The next aspect of the feeling is even more difficult to assimilate to our ordinary practical intelligence. But a very overwhelming feeling that everything that happens—everything I have ever done, everything anybody else has ever done—was part of a harmonious design. That there is no error at all. And that’s the sort of thing I’m referring to.


Now, you see, I’m not talking about a philosophy, I’m not talking about a rationalization, some sort of theory that somebody cooked up in order to explain the world and make it seem a tolerable place to live in. I’m talking about a rather whimsical, unpredictable experience that suddenly hits people, and it includes this element of feeling the total harmoniousness of everything. Now, I realize that those words can carry with them a sort of sentimental feeling, a sort of Pollyanna feeling. There are various religions in our society today which try to inculcate in you the belief that everything is a harmonious unity. You know, things like Christian Science—or the Unity Movement, and so on—they want to make a kind of propaganda for one to believe, and through believing, to feel that everything is harmonious.


Now, to my mind that is a kind of pseudo-mysticism because it’s an attempt to make the tail wag the dog, to make the effect produce the cause. Because this sensation of things being harmonious is somehow never brought about by insisting to yourself that that is so. Because when you do that—when you would say to yourself all things are light, all things are God, all things are beautiful, et cetera—actually, by doing that, you’re implying that they’re not. Because you wouldn’t be saying all this stuff if you really knew it to be true.


So this thing—the sensation of a kind of universal harmony—can not come to us when it is sought, when we look for it as something to be an escape from the way we actually feel or to compensate for the way we actually feel. It’s a thing that comes out of the blue. And when it comes out of the blue—just like hiccups come out of the blue, or something like that—it’s overwhelmingly convincing and it stands as, actually, the foundation for most of mankind’s profound philosophical, mystical, metaphysical, and religious ideas. Someone, in other words, to whom this sort of thing has happened. And as I said before, it strikes us as measles may strike us. Someone to whom this sort of thing has happened can’t restrain himself when it has happened, and he has to get up and tell everybody about it. And, at last, he becomes the founder of a religion. Because people say, “Look at that man! How happy he is. What conviction he has. He has no doubts. He seems to be sure in everything he does.”


You see, that the wonderful thing about a great human being: he’s like an animal or a flower.
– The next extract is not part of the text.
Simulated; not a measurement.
{"formula": "Ti2O3", "space_group": "Pnma", "property": "surface energy and band edges", "of": {"face": "(1 0 1)", "termination": "O, with O at 0.27 Å and TiO at 0.89 Å beneath it as cut"}, "method": {"name": "r²SCAN+U (U = 1.4 eV on Ti) on a slab", "program": "dft", "known_error": "Magnets with a gap are untested, and on ten faces of other crystals ionisation energies were on average 0.8 eV too low in r²SCAN and 0.4 eV off in HSE06, and up to 1.7 and 1.1 too low. No slab in those tests had a U."}, "notes": ["Those differ slightly, which adds to the error of any difference between the runs, and can by itself fail a check.", "The moments are sizes, for each element's outermost atoms, however deep those lie. Each is within a sphere whose radius is about 0.4 of its atom's shortest bond, so a change in that bond at the face changes the value by that alone.", "The cut breaks 24.5 Ti–O (2.11 to 2.14 Å) bonds per nm², for the two new faces together.", "With a U, the d or f electrons at a face may have several states, and no other was sought.", "The slab is bare and stoichiometric. A learned potential (PET-OMat) chose its cut and starting positions, from which r²SCAN+U relaxed it, with its middle held. A reconstruction may have been missed.", "The remaining notes are on the crystal's structure and ground state.", "A real form can lie above another if it is made at high pressure or temperature. DFT can also misrank two forms, as r²SCAN puts rutile above anatase, and hcp Co above bcc.", "r²SCAN+U can choose the wrong magnetic order, or give one to a crystal that really has none.", "A U can give moments to a compound with one d electron that really has none, as it does the metal SrVO₃, and VO₂, whose ions really pair."], "caution": "Some of these results are doubtful; see the notes after them.", "values": {"surface_energy_J_per_m2": 1.46, "ionisation_energy_eV": 4.69, "electron_affinity_eV": 3.81, "gap_at_face_eV": 0.88, "tensile_surface_stress_averaged_over_directions_N_per_m": 2.1, "outer_atoms_move_out_from_slab_middle_A": {"O": -0.06}, "moment_within_spheres_of_topmost_atoms_μB": {"Ti": 0.4}, "their_moment_within_spheres_in_the_crystal_μB": {"Ti": 0.46}}, "structure": {"cell": {"a": 7.846, "b": 2.881, "c": 8.173}, "sites": [["Ti", "4c", 0.0249, 0.25, 0.1842], ["Ti", "4c", 0.1926, 0.25, 0.5172], ["O", "4c", 0.1213, 0.25, 0.9472], ["O", "4c", 0.29, 0.25, 0.1893], ["O", "4c", 0.4436, 0.25, 0.8749]], "relaxed_in": "r²SCAN+U (U = 1.4 eV on Ti)", "starting_structure": "a calculated one from the Materials Project", "slab": {"atoms": 120, "thickness_A": 17.0, "surface_cell": {"a": 5.76, "b": 11.33, "gamma": 89.9}}}, "ground_state": {"method": "r²SCAN+U", "program": "dft", "energy_above_hull_meV_per_atom": 63, "magnetic_order": "antiferromagnetic"}, "notes_on_the_results": {"notes": ["The slab was started in the crystal's magnetic order, and no other was tried, but the spins of some Ti atoms near a face turned over.", "A calculation of the band edges in HSE06 failed, since the slab's spins changed in one of its runs.", "Another cut of this face gives 1.44 J/m².", "The remaining notes are on the crystal's structure and ground state.", "The crystal lies 63 meV per atom above another structure of this formula, one from OQMD in space group Immm.", "Another structure of this formula, one from the Materials Project in space group C2/c, lies 52 meV per atom below the crystal.", "In its magnetic order, a distortion shifts atoms by up to 0.01 Å, which is averaged out in the structure that is given."]}, "run_times": {"this_property": ["The learned potential PET-OMat, first guess at the structure, which DFT may not use (40 atoms): 8 s on 4 vCPUs (AMD EPYC).", "The learned potential PET-OMat, screening and relaxations of candidate slabs, 4 runs: from 70 s (at most 96 atoms, 1 face) to 11 min (at most 200 atoms, 9 faces) on 16 vCPUs (AMD EPYC), summing to 16 min.", "r²SCAN+U relaxation in a fixed cell, with its SCF unconverged (80 atoms, 8 k-points, spin-polarised, cell with vacuum): 12 min on 16 vCPUs (AMD EPYC).", "r²SCAN+U relaxation in a fixed cell (80 atoms, 8 k-points, spin-polarised, cell with vacuum, 12 steps): 92 min on 32 vCPUs (AMD EPYC).", "r²SCAN+U single point, 15 runs (spin-polarised): from 28 s (40 atoms, 90 k-points) to 5.2 min (120 atoms, 20 k-points, cell with vacuum) on 16 vCPUs, summing to 28 min.", "r²SCAN+U relaxation in a fixed cell, 7 runs (spin-polarised, cell with vacuum): from 1.9 min (80 atoms, 8 k-points, 9 steps) to 6.8 min (120 atoms, 12 k-points, 8 steps) on 16 vCPUs, summing to 30 min.", "r²SCAN+U single point with band energies, 6 runs (spin-polarised): from 16 s (40 atoms, 24 k-points, bands at 1 k-point) to 11 min (120 atoms, 20 k-points, bands at 22 k-points, cell with vacuum) on 16 vCPUs, summing to 30 min.", "HSE06 single point with band energies (40 atoms, 24 k-points, bands at 1 k-point, spin-polarised): 2.0 min on 16 vCPUs (AMD EPYC).", "HSE06 single point (80 atoms, 6 k-points, spin-polarised, cell with vacuum): 4.2 h on 32 vCPUs (AMD EPYC).", "HSE06 single point, with its SCF unconverged, 2 runs (80 atoms, 6 k-points, spin-polarised, cell with vacuum): 6.8 to 14 min each on 32 vCPUs (AMD EPYC).", "HSE06 single point, with its SCF unconverged (80 atoms, 6 k-points, spin-polarised, cell with vacuum): 16 min on 16 vCPUs (AMD EPYC).", "HSE06 single point, unfinished, 2 runs (80 atoms, spin-polarised, cell with vacuum): 5.0 h (9 k-points) and 10 h (6 k-points) on 16 vCPUs (AMD EPYC).", "Together these used 470 vCPU-hours.", "These runs were for 4 cuts of its faces together."]}}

See, when a flower buds and the bud goes pop and opens, it has no hesitation or doubts about it. But when a young woman appears in society as a debutante—you know, she’s not quite sure if she’s going to come off—and she appears on the stage of society with some doubts in her mind. Therefore, all appearances of this kind are of a rather sickly nature. But when the bird sings, or the chicken’s egg breaks, the flower buds, there’s no doubt about it at all. It comes forth.
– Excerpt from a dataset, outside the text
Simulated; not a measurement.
{"formula": "LaBi3S6", "space_group": "P2_1/m", "property": "orbital make-up of the electronic states", "method": {"name": "r²SCAN+rVV10, with Löwdin's projections of the states", "program": "our DFT code", "known_error": "In our tests on 61 crystals, our DFT code and VASP agreed within 0.05 eV on a centre and 1 point on a share nine times in ten, but another choice of orbitals often changes a share by 10 to 60% of itself, and typically moves a centre by 0.1 eV, or by 0.3 for an early metal's d and 0.7 for a metal's p."}, "notes": ["Our DFT code projects the states on free atoms' orbitals, made orthogonal by Löwdin's method, and our own script averages over energy, so counts and shares are approximate.", "A shell's centre is the mean energy of the middle 80% of its filled states, over all its element's atoms, and its marks are the means around their 10% and 90% points. Its count includes its share of the bonds, so a formally empty shell has one too.", "Energies are from the valence-band top, and states are counted down to −12 eV, or −17 for La 5d, Bi 6s, Bi 6p and S 3p. A shell may have gaps between its marks, so its centre is a mean and needn't be a level. Weight in a distant band can pull a mark far out, and the centre too.", "The shares of the highest filled and the lowest empty state are means over any states that are degenerate with them. Those within 0.3 eV can differ, since a flatter band nearby can outweigh that state.", "The rest of the states lies in shells that aren't named, such as most elements' outer s, or in no orbital, as between the atoms. Most metals' empty p shells aren't projected on, so their neighbours' counts and shares take in part of that weight.", "The d shell of La is wide enough to take in part of the neighbours' states, so its weight in the filled states can be too high.", "The f shell of La is empty in the free atom, so its count is mixed in from other states, and its weight in the filled states depends much on the projection.", "These states are calculated without spin–orbit coupling, which would split Bi 6p.", "The remaining notes are on the crystal's structure and ground state.", "Without spin–orbit coupling, the gap in r²SCAN+rVV10 of a compound of Pb, Bi or Po can be far wider than the real one, as it is in PbTe and Bi₂Te₃.", "With spin–orbit coupling a gap in r²SCAN+rVV10 is usually too narrow, so it needn't be nearer the real one than the gap without."], "structure": {"cell": {"a": 11.668, "b": 4.03, "c": 11.524, "beta": 106.64}, "sites": [["La", "2e", 0.1902, 0.25, 0.0418], ["Bi", "2e", 0.3346, 0.25, 0.4365], ["Bi", "2e", 0.5932, 0.25, 0.1546], ["Bi", "2e", 0.9818, 0.25, 0.6888], ["S", "2e", 0.1168, 0.25, 0.4721], ["S", "2e", 0.2521, 0.25, 0.8032], ["S", "2e", 0.5823, 0.25, 0.4063], ["S", "2e", 0.6097, 0.25, 0.9276], ["S", "2e", 0.7804, 0.25, 0.7535], ["S", "2e", 0.9628, 0.25, 0.1131]], "relaxed_in": "r²SCAN+rVV10", "starting_structure": "a calculated one from the Open Quantum Materials Database"}, "values": {"filled_shells": {"La 5d": {"electrons_per_atom": 1.8, "centre_eV": null, "lower_mark_eV": null, "upper_mark_eV": -1.0}, "La 4f": {"electrons_per_atom": 0.2, "centre_eV": -1.56, "lower_mark_eV": -4.4, "upper_mark_eV": -0.5}, "Bi 6s": {"electrons_per_atom": 1.9, "centre_eV": -9.97, "lower_mark_eV": -13.5, "upper_mark_eV": -3.0}, "Bi 6p": {"electrons_per_atom": 2.2, "centre_eV": null, "lower_mark_eV": null, "upper_mark_eV": -1.9}, "S 3p": {"electrons_per_atom": 4.7, "centre_eV": -2.21, "lower_mark_eV": -4.7, "upper_mark_eV": -0.7}}, "shares_within_0.3_eV_of_the_valence_band_top_percent": {"S 3p": 81, "Bi 6s": 10, "Bi 6p": 4, "La 5d": 1, "La 4f": 1, "the rest": 3}, "shares_within_0.3_eV_of_the_conduction_band_bottom_percent": {"Bi 6p": 66, "S 3p": 12, "La 5d": 4, "La 4f": 1, "Bi 6s": 1, "the rest": 16}, "shares_of_the_highest_filled_state_percent": {"S 3p": 86, "Bi 6s": 7, "Bi 6p": 3, "La 4f": 1, "the rest": 2}, "shares_of_the_lowest_empty_state_percent": {"Bi 6p": 67, "S 3p": 8, "La 5d": 2, "La 4f": 1, "the rest": 21}}, "ground_state": {"method": "r²SCAN+rVV10", "program": "our DFT code", "energy_above_hull_meV_per_atom": 3, "magnetic_order": "none"}, "notes_on_the_results": {"notes": ["Part of La 5d lies far down, among the s bands, which pull its lower mark down to −12.1 eV, and can pull its centre too, which comes out at −3.59 eV, so neither is given as a value.", "Part of Bi 6p lies far down, among the s bands, which pull its lower mark down to −12.1 eV, and can pull its centre too, which comes out at −4.32 eV, so neither is given as a value."]}, "run_times": {"this_property": ["Our DFT code, r²SCAN+rVV10 single point with density of states (20 atoms, 54 k-points, 350-point k-mesh for the density of states): 62 s on 16 vCPUs (AMD EPYC)."]}}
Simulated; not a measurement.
{"formula": "Nb4GeB2P", "space_group": "P-6m2", "property": "relaxed structure and formation energy", "method": {"name": "r²SCAN", "program": "dft", "known_error": "On alloys and other crystals with few anions or none in our tests, it missed measured formation enthalpies by 0.05 eV per atom and volumes by 1.5% on average. Its competing phases and elements may have used any of our builds. Put on one zero, their energies agreed within 0.13 meV per atom in nine of ten, but about one magnetic run in fifty ended in another state."}, "notes": ["A learned potential took the relaxation's first steps, and DFT finished it. No distortion of lower symmetry was looked for, except any that an order of spins or orbitals brings, so the crystal may be unstable against one.", "The hull is built from a list of measured and predicted phases of these elements, in the same method. Most of those were relaxed by a learned potential and then loosely by DFT, which in a few left the potential's cell as it was.", "In our tests the cohesive energies of 22 transition metals missed by 0.4 eV per atom on average, and a compound carries its elements' errors in proportion.", "The states at the Fermi level are averaged over about 0.1 eV.", "A label such as Nb1 counts that element's sites, in the structure's order.", "Our list of phases has no other structure of this formula, so none was compared."], "structure": {"cell": {"a": 3.32, "c": 12.197}, "sites": [["Nb", "2g", 0, 0, 0.361], ["Nb", "2h", "1/3", "2/3", 0.1586], ["Ge", "1a", 0, 0, 0], ["B", "2i", "2/3", "1/3", 0.2573], ["P", "1d", "1/3", "2/3", 0.5]], "relaxed_in": "r²SCAN", "before_relaxation": {"source": "a calculated one from the Open Quantum Materials Database", "space_group": "P-6m2", "cell": {"a": 3.32, "c": 12.298}, "sites": [["Nb", "2g", 0, 0, 0.3611], ["Nb", "2h", "1/3", "2/3", 0.1591], ["Ge", "1a", 0, 0, 0], ["B", "2i", "2/3", "1/3", 0.2576], ["P", "1d", "1/3", "2/3", 0.5]]}}, "values": {"formation_energy_eV_per_atom": -0.761, "energy_above_hull_meV_per_atom": 68, "cohesive_energy_eV_per_atom": 6.43, "band_gap_eV": 0.0, "states_at_fermi_level_per_eV_per_atom": 0.39, "unenhanced_sommerfeld_coefficient_mJ_per_K2_per_mol_of_atoms": 0.91, "density_g_per_cm3": 7.09, "volume_Å3_per_atom": 14.55, "magnetic_order": "none", "dimensions_of_bonding": 3, "is_polar": false, "nearest_neighbours_Å": {"Nb–B": 2.26, "Nb–P": 2.56, "Nb–Ge": 2.72}, "neighbours": {"Nb1": "3 B at 2.30 Å, 3 P at 2.56 Å and 10 Nb (3 at 3.13, 6 at 3.32 and 1 at 3.39 Å) [NbB₃P₃ octahedron, angles 81 to 93°]", "Nb2": "3 B at 2.26 Å, 3 Ge at 2.72 Å and 9 Nb (3 at 3.13 and 6 at 3.32 Å)", "Ge": "6 Nb at 2.72 Å [trigonal prism]", "B": "6 Nb (3 at 2.26 and 3 at 2.30 Å)", "P": "6 Nb at 2.56 Å"}, "shortest_distances_of_other_pairs_Å": {"Ge–Ge": 3.32}, "lowest_mixture_of_other_formulas": [{"formula": "Nb5Ge3B", "space_group": "P6_3/mcm", "share_of_atoms": 0.375, "formation_energy_eV_per_atom": -0.632, "structure_is_from": "the Materials Project"}, {"formula": "NbP", "space_group": "I4_1md", "share_of_atoms": 0.25, "formation_energy_eV_per_atom": -1.107, "structure_is_from": "the Materials Project"}, {"formula": "Nb5B6", "space_group": "Cmmm", "share_of_atoms": 0.229, "formation_energy_eV_per_atom": -0.842, "structure_is_from": "the Materials Project"}, {"formula": "Nb3B4", "space_group": "Immm", "share_of_atoms": 0.146, "formation_energy_eV_per_atom": -0.837, "structure_is_from": "the Materials Project"}], "energy_above_that_mixture_meV_per_atom": 68}, "notes_on_the_results": {"notes": ["Through its 3 P, Nb1 shares a face with 1 Nb, and corners with 12 Nb (Nb–P–Nb 81 to 136°). That count leaves out Ge and B.", "The formation energy is relative to bcc Nb, diamond Ge, α-rhombohedral B and black P (measured enthalpies usually start from red P or else from white P, which lies higher).", "No lower state came from starting with parallel spins."]}, "run_times": {"relaxation_and_ground_state": ["The learned potential PET-MAD, first guess at the structure, which DFT may not use (8 atoms): 16 s on 4 vCPUs (AMD EPYC).", "r²SCAN single point, 5 runs (8 atoms): from 9 s (363 k-points, light settings) to 18 s (900 k-points) on 4 vCPUs (AMD EPYC), summing to 64 s.", "r²SCAN relaxation (8 atoms, 363 k-points, 6 steps): 18 s on 4 vCPUs (AMD EPYC).", "r²SCAN single point with band energies (8 atoms, 576 k-points, bands at 184 k-points): 28 s on 4 vCPUs (AMD EPYC).", "Together these used 8.4 vCPU-minutes."]}}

And so, in the same way, when somebody has an experience of this kind he just has to tell everybody about it. Because, you see, he sees everybody around him looking dreadfully serious, looking as if they had a problem, looking as if the act of living were extremely difficult. But from his standpoint—the person who’s had this experience—he feels that they look funny, that they don’t understand that there isn’t any problem at all. That he has seen—from where he stands, you see—that the meaning of being alive is just being alive. That is to say, I look at the color of your hair and the shape of your eyebrow, and I understand that that is the point. That’s what we’re all here for. And it’s so plain, and it’s so obvious, and so simple. And yet, here is everybody rushing around in a great panic as if it were necessary for them to achieve something beyond all that. And the funny thing is: they’re not quite sure what it is. But they’re devilishly intent upon it, after that thing.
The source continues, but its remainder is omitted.